Exercise aim =
Using the article below on changes to the Countering Violent Extremism program, explain in one to three sentences why Leaders Advancing & Helping Communities said it backed out of its DHS grant.

Extracted text =
----------
Trump is reportedly focusing the Department of Homeland Security's counter-extremism program solely on Islam—despite the fact that violent white supremacists, who were emboldened by his win, pose a demonstrably greater threat to the American people.

Amanda Arnold

Amanda Arnold

Below is what happened on Trump's eighth day in office. You can find out what damage was done every other day so far on the Saddest Calendar on the Internet.

In what feels like ages ago but was actually just last June, Obama and Trump found themselves in a heated debate over Trump's proposed Muslim ban and his obsession with "radical Islam." Last week, we watched Trump enact the ban; last night, he took on the latter.

According to Reuters, which cites five people briefed on the following matter, Trump has decided to whittle down the focus of the Department of Homeland Security's Countering Violent Extremism (CVE)—an initiative that counters domestic extreme ideology—to solely focus on the actions of Muslims. Whereas the effort as it stands today addresses extremism from groups like white supremacists, a demographic many advocates say has been emboldened by the recent election, Trump has decided to change the name of the department to either "Countering Islamic Extremism" or "Countering Radical Islamic Extremism."

As an attempt to justify how anyone could think this is a good idea, the Reuters article reads that "some Republicans in Congress have long assailed the program as politically correct and ineffective, asserting that singling out and using the term 'radical Islam' as the trigger for many violent attacks would help focus deterrence efforts." The counter-argument is that the wording "radical Islam" will ostracize and cause potential harm to the more than three million people in America who peacefully practice Islam.

For a little background information on the CVE: In September 2015, Secretary of Homeland Security Jeh Johnson created the Office for Community Partnerships to lead the DHS's efforts to counter domestic violent extremism in all its form. Three months later, Congress passed the Department of Homeland Security Appropriations Act, which provided $10 million to fund a "countering violent extremism (CVE) initiative to help states and local communities prepare for, prevent, and respond to emergent threats from violent extremism." Then in July 2016, DHS announced the creation of the Countering Violent Extremism Grant Program. The DHS website reads as follows:

"These new grants will provide state, local and tribal partners and community groups—religious groups, mental health and social service providers, educators and other NGOs—with the ability to build prevention programs that address the root causes of violent extremism and deter individuals who may already be radicalizing to violence."

Between the September 11 attacks and June 2015, right-wing extremists killed nearly 50 people, which is almost twice the number killed by people who identified as jihadists during that time, according to a study conducted by the New America Foundation research center.


That's Bleak. Who's Fighting Against It?

Michigan-based Leaders Advancing & Helping Communities recently backed out of a $500,000 DHS grant it had sought just days before Trump's "Muslim ban." The group is led by Lebanese-Americans, and they cited "the current political climate and cause for concern" as reasoning behind their declination.
----------
Information given =
First-principles data

## hydrogen interstitial in melt-quenched amorphous InGaZnO$_4$ (270 K/ps)
HISS results
remark: a learned potential made the glass; leaves out levels buried in the valence band
site-to-site standard deviation of the filled Kohn-Sham H level, q = -1: 0.24 eV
----------
Problem solution =
The group cited "the current political climate and cause for concern" as its reasoning for declining the $500,000 grant.